Vivid 360-degree projections are used
From an unmarked door on a street next to the new Hard Rock Hotel we were ushered into what resembled a store room and then, following a brief preamble, into a disco lift that rocked to the sound of the Ramones’Hey Ho, Let’s Go!
The lift decanted us into a high-ceilinged, windowless oblong room – empty but for a single neon-lit communal table.
The table, which serves as a canvas for light installation, has now become the conduit for a galaxy. A woman’s dulcet tones told us we were here to celebrate “magical achievement, of a meeting in time and space”.
“Place your hands on the circles and join in a halo of energy to close the circle,” she instructed as a trail of white light darted around the table, coming to a stop at my seat neighbour.
Cue Miss Dulcet: “What’s wrong? Does somebody not believe?”
One of the creations at Sublimotion
Either my neighbour James is a non-believer or I have inadvertently broken the magic circle by holding my iPad instead of placing my hands on the halo of energy. No matter. “Come on, concentrate. Very good, there you are. Here your voyage begins.”
What followed was pure theatre – an immersive dining experience of spinning “plates” (a CD) that appeared to float in mid air, vivid 360-degree projections, a book that opened to a talking head (Paco, asking us to “relax and let ourselves be carried away”) and, a personal favourite, a bloody Mary that mixed itself, poltergeist style.
“Shake it with your mind,” instructed a waiter, and the container into which we’d poured three liquids from test tubes began to vibrate.
Roncero describes himself as a dreamer; I suspect he has been watching too much Game of Thrones.
Sublimotion is “food for the Facebook generation”
Our 30-minute taster session was a mere amuse bouche for what will be a two and a half hour gastronomical show that might include balloons filled with chocolate cake (but not really) painting your own dessert, dining in an orchard where everything from the floor to the soil is edible, or a nibble in the North Pole.
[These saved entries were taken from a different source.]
Simulation summary

We ran DFT-r2SCAN on cubic ZnBe3Se4 (P-43m) (at 10 GPa) and found that its lowest zone-centre optic mode frequency (negative when imaginary) is 102.0 cm^-1. When tetragonal Ag2Cs3I (P4/mmm) is calculated with DFT-PBEsol, the lowest zone-centre optic mode frequency (negative when imaginary) is 27.21 cm^-1. We ran DFT-r2SCAN on monoclinic GaTlCdSe2Te2 (C2) (in the unit cell of CdInGaSe2Te2) and found that its lowest zone-centre optic mode frequency (negative when imaginary) is 42.38 cm^-1. We ran MACE-MPA-0+D3(BJ) (machine-learned potential) on AgScS2 (P-4m2) and found that its lowest zone-centre optic mode frequency (negative when imaginary) is 18.25 cm^-1. We ran DFT-r2SCAN on Cd6Te5Se (Cm) (+2.25% biaxial strain in the (010) plane) and found that its lowest zone-centre optic mode frequency (negative when imaginary) is 27.71 cm^-1. We ran DFT-PBEsol on tetragonal ZnLa2O4 (I4/mmm) and found that its lowest zone-centre optic mode frequency (negative when imaginary) is 115.7 cm^-1. When tetragonal SnCs2ClBr5 (I4mm) (in the unit cell of Cs2GeClBr5) is calculated with DFT-HSE06, the lowest zone-centre optic mode frequency (negative when imaginary) is 28.00 cm^-1. We ran SevenNet-l3i5 (machine-learned potential) on orthorhombic TaSc2AsO8 (Cmmm) and found that its lowest zone-centre optic mode frequency (negative when imaginary) is 75.82 cm^-1. When V2TaNbN4 (P3m1) is calculated with DFT-PBEsol, the lowest zone-centre optic mode frequency (negative when imaginary) is 58.04 cm^-1. We ran DFT-r2SCAN on monoclinic Cr4La4SeS (C2/m) (remark: not the ground state; doubtful) and found that its lowest zone-centre optic mode frequency (negative when imaginary) is -38.83 cm^-1. We ran CHGNet 0.3.0 (machine-learned potential) on ZnTi2N MAX phase and found that its lowest zone-centre optic mode frequency (negative when imaginary) is 26.97 cm^-1. We ran DFT-r2SCAN on C40 niobium disilicide (P6422) and found that its lowest zone-centre optic mode frequency (negative when imaginary) is 147.0 cm^-1.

Calculations on a sheet of PdNb2S6 with PBE yield an electronic DOS in a window of about ±0.2 eV centered on the Fermi energy of 0.158 states/eV per atom.

Calculations on beta-silver orthovanadate with PBE yield an electron effective mass m* of 0.69 m0.

Calculations on Li3Fe3PdO8 in R-3m (+1.6% biaxial strain in the (0001) plane, other dimensions held) with PBEsol yield a magnetic moment of 0.98 μB per atom.

Calculations on trigonal HfSSe in P3m1 (-2.4% (0001) biaxial strain) with MACE-MPA-0+D3(BJ) (machine-learned potential) yield a mean atomic volume of 21.9 Å³ per atom.

With r2SCAN+rVV10, we obtain for tetragonal MgPbO2 in P4mm (remark: doubtful: it includes the strain energy of another functional's geometry) an E_form of -1.89 eV per atom.

Calculations on trigonal TiSiC2 in P3m1 (uniaxially strained by -0.5% along [0001]) with PET-MAD-S 1.6 (machine-learned potential) (remark: without LO-TO splitting) yield a highest-frequency Γ mode without LO–TO splitting of 789 cm^-1.

With GW (G₀W₀@PBE), we obtain for rhombohedral YInN2 in R-3m a calculated min. direct gap of 2.296 eV.

Calculations on body-centered cubic magnesium with PBEsol yield a mean atomic volume of 22.4 Å³ per atom. As measured, Mg (P63/mmc) has a volume of 23.79 Å³/atom (diffraction).

With PBEsol, we obtain for orthorhombic CdBiS2Cl in Pnma (-1% (100) biaxial strain) an E_strained − E_unstrained of 1.077 meV atom⁻¹ and a ⟨σ∥⟩ (tension positive) of -0.653 GPa.

With PET-MAD-S 1.6 (machine-learned potential), we obtain for orthorhombic In2Ga2SeTe3 in Fmm2 (remark: without LO-TO splitting) a highest-frequency Γ mode without LO–TO splitting of 250 cm^-1.

Calculations on trigonal ordered In0.5Al0.5N in P3m1 with SevenNet-0 (machine-learned potential) yield a mean atomic volume of 13.3 Å³ per atom.

Calculations on tetragonal Sr2HfNbO6 in P4/mmm with r2SCAN yield a bulk modulus B of 181 GPa.

Calculations on AgNO2 in Imm2 (+2.4% uniaxial strain along [100]) with rVV10 yield an electron effective mass m* of 1.70 m0.

Calculations on Co2Pt2SnSb in R3m with PBEsol yield an E_form of 0.01 eV per atom.

Calculations on triclinic Sr2FeB6O12 in P-1 with r2SCAN yield a highest spin magnetic moment among all atomic sites of 3.670 μB.

Calculations on orthorhombic Hg2MgSTe2 in Imm2 with PBEsol yield a mean atomic volume of 30.5 Å³ per atom.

HSE06 gives Co4Pd (11-20) (R-3m, No. 166) (7.6 Å thin film) (remark: doubtful: the cells may be in different spin or electronic states, so their differences needn't come from the stated change) a magnetic moment per atom of 1.67 μB/atom.

PBEsol predicts that RbSc5Te7Se (Cm, No. 8) has a mixing enthalpy with respect to C2/m RbSc5Te8 and C2/m RbSc5Se8 of -2.932 meV atom⁻¹.

r2SCAN gives CsTaSBr4 (100) (C2, No. 5) (16.9 Å thin film) an electron affinity (EA) of 4.54 eV.

r2SCAN gives a (110) film of DyS (about 8 Å thick, with Y for the outermost Dy) (remark: doubtful: the cell isn't fully relaxed) a calculated E_gap of 0.00 eV.

vdW-DF2 predicts that Zr4InN (P2/m, No. 10) (remark: doubtful: the average over energy may be far from the value at the Fermi level itself, and can even change the other way) has a N(E) within ~0.4 eV of EF of 0.766 states/eV per atom.

WC gives TiPdGe (P63mc, No. 186) (remark: doubtful: it includes the strain energy of another functional's geometry) a formation energy per atom of -0.66 eV atom⁻¹.

HSE06 gives Au2CuZn4 (0001) (R-3m, No. 166) (6.8 Å thin film) (remark: doubtful) a N(E) within ~0.2 eV of EF of 0.219 states/eV per atom.

r2SCAN gives the (110) surface of TiMo3 (Fm-3m) (6.6 Å film) a N(E) within ~0.2 eV of EF of 1.112 states/eV per atom.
DFT results

r²SCAN gives VNbCSi (#160) (biaxially strained by -1% in the (0001) plane) an average DOS within approximately ±0.2 eV of the Fermi level of 0.906 states/eV per atom and a Fermi-surface average of v_F of 3.459 10⁵ m/s.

Q: What does TASK on r2SCAN geometries give for Fd-3m Ge_(1−x)P_x with x = 1.85% (8.1×10²⁰ substitutional P atoms per cm³) (periodic charge-neutral doping, pristine r2SCAN lattice constants, SOC not included, using the L-valley conduction band edge) (remark: not checked against measurements; the band is ill-defined at some k-points; the Fermi level is uncertain; the sampled k-points may miss some valleys)?
A: The Fermi level relative to the conduction band minimum is 0.464 eV.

Simulation summary

r2SCAN+rVV10 predicts that amorphous As41Ge22S37 (remark: a learned potential made the glass; this method failed its lab check; its conductivities tend to be low) has an Allen-Feldman thermal conductivity at 100 K of 0.158 W m-1 K-1, an Allen-Feldman thermal conductivity at 150 K of 0.172 W m-1 K-1, an Allen-Feldman thermal conductivity at 200 K of 0.179 W m-1 K-1, an Allen-Feldman thermal conductivity at 250 K of 0.183 W m-1 K-1, an Allen-Feldman thermal conductivity at 400 K of 0.187 W m-1 K-1 and an Allen-Feldman thermal conductivity at 500 K of 0.188 W m-1 K-1.
r2SCAN+rVV10 predicts that amorphous SiAlOxNy (Si:Al = 63:37, O:N = 46:54) (remark: a learned potential made the glass) has a mass density of 2.925 g/cc, a Young's modulus of 179.168 GPa, an average cation CN of 4.082, an average distance between bonded atoms of 1.756 Å and an energy of formation ΔE_f of -1.957 eV per atom.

Simulation summary

At the DFT (PBEsol) level, BaNbO$_2$N (#99) shows a theoretical density of 6.47 g/cc.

If nothing else Sublimotion is a marriage of food and technology – temperature, scents, projections and ultimately, trickery of the mind and palate. Every surface, from the walls to the table, can be projected on to, and waiting staff are technicians, musicians and illusionists.
And what about the food?! It is deconstructed within an inch of its life, molecularised, morphed by spherification and – of course – blasted by liquid hydrogen. We taste a pillow of nitrogenised (at -196 degrees C) olive oil, pegged to a miniature washing line and a liquid cheese so rich that, naturally, only a glass of Laurent Perrier can cut through. The white-chocolate foie gras doughnut is surprisngly moreish.
Expect liquid nitrogen galore
But the highlight for me was the aforementioned bloody Mary we each concocted from three test tubes of liquid. Roncero talks about Spain having the best raw ingredients in the world – the proof for me is in the purest hit of the tomato-infused drink I have ever tasted. Thin and brackish in appearance, the essence of tomato juice explodes in my mouth as if ripened by a thousand Mediterranean suns.
As the waitress swooped in to replace it with Champagne I covered it with my hand. An unscripted tweak to the highly choreographed running order, but I intended to savour every sip.
So, is it worth the price? If you have ever enjoyed a simple, rustic yet unforgettable meal anywhere that serves up the freshest, local ingredients with love you’ll know the answer. But punters with silly money abound. That night Sublimotion would play host to competitors from the rally of the rich and famous – Gumball 3000. The entry fee for the event was £40,000 per vehicle.
You can bet they weren’t fighting over the bill.